Would she say something if a man whistled at her from a building site? "It's so terrifying to have that happen," she said, and because of that fear she might well keep silent.
Not so 17-year-old Dhani Gilbert. "It's not OK. I will not be treated as though I'm a dog because you whistle at a dog."
"It was a very strong reality for a lot of women. I would turn round and tell them it's not OK," she said.
Dhani didn't think her generation was any more against what she called "Australia's culture of violence" than that of her mother or grandmother, but the youngest generation was "more outspoken about our refusal to be treated as lesser".
She thought male attitudes were beginning to change. "These kinds of movements are the beginning of change," she said.
From the older generation, there was a view that change was happening. Greens Member of the ACT Legislative Assembly Caroline Le Couteur noted that in the past, the women always washed up. "I don't think that young women feel like that any more."
When men whistled from building sites when she was young or shouted sexually loaded invitations, "I wouldn't have even processed it as abuse," she said. "That was life."
"If all they did was wolf-whistle, you were doing OK compared to what could have happened," said Ms Le Couteur who is in her late 60s.
But she emphasised it was a matter of tolerating the intolerable. "We put up with verbal abuse.
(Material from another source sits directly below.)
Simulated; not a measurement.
{"formula": "As2S3", "space_group": "P-1", "property": "point defect", "of": {"defect": "P on S's site", "site": ["S", "2i", 0.311, 0.7761, 0.6228]}, "method": {"name": "r²SCAN+rVV10 supercell at one k-point, searched from several starting structures in PBEsol, corrected for its size, and set against HSE06's band edges", "program": "VASP 6.6.1, with our DFT code for the band edges and the permittivity, and pydefect 0.10.1 for the correction", "known_error": "Twenty-four acceptors' levels were 0.26 eV from measured ones on average, and mostly too deep; formation energies were 0.5 eV off for Schottky and Frenkel pairs, nearly all in halides, and a like calculation of neutral oxygen vacancies was 0.8 eV off."}, "notes": ["The remaining notes are on the crystal's structure and ground state.", "A real form can lie above another if it is made at high pressure or temperature. DFT can also misrank two forms, as r²SCAN puts rutile above anatase, and hcp Co above bcc.", "The gap in r²SCAN+rVV10 is typically 20 to 30% too narrow, by our tests."], "caution": "Some of these results are doubtful; see the notes after them.", "values": {"host_band_gap_eV": 2.64, "stable_charges": [1, 0, -1], "transition_levels": [{"charges": "+1/0", "above_valence_band_eV": 0.87, "below_conduction_band_eV": 1.77}, {"charges": "0/-1", "above_valence_band_eV": 1.18, "below_conduction_band_eV": 1.46}], "formation_energy_with_fermi_level_at_valence_band_top_eV": {"+1": 1.05, "0": 1.92, "-1": 3.1}, "formation_energy_with_fermi_level_in_mid_gap_eV": 1.78, "growth_for_these_energies": {"favours_the_defect": "most", "chemical_potentials_from_elements_at_0_K_eV": {"P": -0.56, "S": -0.18}, "in_equilibrium_with": ["solid As₄S₄ from the Materials Project", "solid AsPS₄ (structure by analogy)"]}, "unpaired_electrons": {"+1": 0, "0": 1, "-1": 0}, "capture_of_a_carrier": {"charge_before": 0, "captures": "electron", "zero_phonon_line_eV": 1.46, "relaxation_energy_eV": 0.32, "mean_phonon_energy_meV": 27, "huang_rhys_factor": 12.0, "classical_barrier_to_nonradiative_capture_eV": 1.01, "emission_peak_if_radiative_eV": 1.14, "emission_width_at_300_K_eV": 0.32}}, "structure": {"cell": {"a": 5.759, "b": 8.807, "c": 10.266, "alpha": 77.9, "beta": 76.19, "gamma": 89.85}, "sites": [["As", "2i", 0.0648, 0.1369, 0.3318], ["As", "2i", 0.1881, 0.8271, 0.1626], ["As", "2i", 0.3766, 0.6764, 0.8339], ["As", "2i", 0.3911, 0.3616, 0.6723], ["S", "2i", 0.0543, 0.2759, 0.6262], ["S", "2i", 0.0985, 0.0804, 0.1213], ["S", "2i", 0.2475, 0.4236, 0.881], ["S", "2i", 0.2427, 0.3802, 0.2523], ["S", "2i", 0.311, 0.7761, 0.6228], ["S", "2i", 0.4986, 0.1182, 0.7556]], "relaxed_in": "r²SCAN+rVV10", "starting_structure": "a measured one from the Crystallography Open Database"}, "ground_state": {"method": "r²SCAN+rVV10", "program": "our DFT code", "energy_above_hull_meV_per_atom": 6, "magnetic_order": "none"}, "notes_on_the_results": {"notes": ["Charges from +1 to −1 were calculated, in a supercell of 60 atoms whose images lie 10.5 Å apart. There, at one mean-value k-point, away from Γ, VASP relaxed ten defect structures with PBEsol, and then, with r²SCAN+rVV10, the best at each charge that the defect held. A relaxation stops, often at its first step in the second functional, once it is predicted to gain under 4 meV more in the first or 8 meV in the second, and that gain is counted. One that runs out of steps may have up to 50 meV left. The size correction (after Kumagai and Oba) uses a static permittivity of 5.6 to 9.5 by axis. Of three sites it is on the one that is lowest at a charge of −1, by 0.02 and 0.04 eV in PBEsol. Its other charges were started only there, and on another site its levels may differ. Of the six sites that S has, only three were calculated.", "Aligned by the mean electrostatic potential, HSE06's valence-band top lies 0.31 eV below r²SCAN+rVV10's, and its conduction-band bottom 0.30 eV above r²SCAN+rVV10's, whose gap is 2.03 eV with the supercell's settings. Unless it is said below, a deep level stays put while those edges move, so its depth changes by that edge's shift.", "At a charge of −1, it has 2 As at 2.27 to 2.30 Å, where S had 2 As at 2.28 Å. At a charge of 0, with one unpaired electron and 68% of the atoms' spin on one P, it has 2 As at 2.36 Å, where S had 2 As at 2.28 Å. At a charge of +1, it has 1 S at 2.14 Å and 2 As at 2.36 to 2.42 Å, where S had 2 As at 2.28 Å, and lies 0.5 Å off the site, and one S atom has moved 1.0 Å towards the defect's site.", "At a charge of 0 the defect can capture an electron from the conduction-band bottom, which frees 1.46 eV. The atoms then move, by 3.9 amu^½ Å in mass-weighted distance, and give 0.32 eV to phonons, so the emission peaks at 1.14 eV. Of that relaxation, 0.07 eV is the correction for the cell's size, mostly for the ions' polarisation beyond it. The motion and its forces are only those within the cell. By the forces that set off that motion, the phonons' mean energy is 27 meV, and so the Huang–Rhys factor is 12. That makes the band 0.22 eV wide at half its height in the cold, and 0.32 eV at 300 K. The two states' parabolas cross 1.0 eV up, which is the classical barrier to capture without light. Any error in HSE06's gap passes into these energies. Stiff modes rule the phonons' mean energy, so the Huang–Rhys factor is a lower bound. In our tests in GaN, this method's emission peaks were 0.15 to 0.9 eV too low.", "At a charge of −1 at least one starting structure didn't settle, or rearranged the whole cell, and is left out.", "Only the nearest neighbours are listed, so longer bonds may be left out. HSE06 often makes so wide a gap too narrow, by a few tenths of an eV or, in the widest, by over 2 eV, so levels may lie further from one edge or both than is given, and one just inside the true gap may be missed. The edges' error also passes into the formation energies of charged states, and of those with a shallow or localised carrier.", "The remaining notes are on the crystal's structure and ground state.", "The crystal lies 6 meV per atom above another structure of this formula, a measured one (COD 9008211) in space group P2_1/c."]}, "run_times": {"this_property": ["Our DFT code, r²SCAN single point (20 atoms, 24 k-points): 14 s on 4 vCPUs (AMD EPYC).", "Our DFT code, r²SCAN single point (20 atoms, 84 k-points): 11 s on 16 vCPUs (AMD EPYC).", "Our DFT code, r²SCAN single point with band energies, 4 runs (20 atoms): from 8 s (24 k-points, bands at 30 k-points) to 17 s (24 k-points, bands at 85 k-points) on 16 vCPUs (AMD EPYC), summing to 44 s.", "Our DFT code, HSE06 single point with band energies (20 atoms, 24 k-points, bands at 3 k-points): 2.2 min on 32 vCPUs (AMD EPYC).", "Our DFT code, r²SCAN DFPT Γ-point phonons, permittivity and Born charges with their ground state (20 atoms, 36 k-points, further k-points of its own for the field's response): 1.7 min on 16 vCPUs (AMD EPYC).", "pydefect, finite-size charge corrections, 11 runs: 2 to 3 s each on 4 vCPUs (Intel Xeon), summing to 23 s.", "Its runs, timed or not, include those on the perfect crystal, and any on an element, but not those behind its hull of competing phases."]}}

We didn't think there was any choice."
Ms Le Couteur wants the law in the ACT changed to make consent for sex more definite so that men would have to be absolutely sure the woman they were with wanted what was about to happen.
There should be a consent law where both people in a new sexual relationship would need to say, 'Yes, this is what we want to do' ".
"My generation's position was to say 'No means no'. Young women think that's not good enough", she said.
There should be a much more explicit definition of consent enshrined in ACT law as there was in the law of other Australian states, she said.
Ms Le Couteur conceded this would be difficult to define in a legally tight way but it was important to send a signal that unwanted sex was completely unacceptable.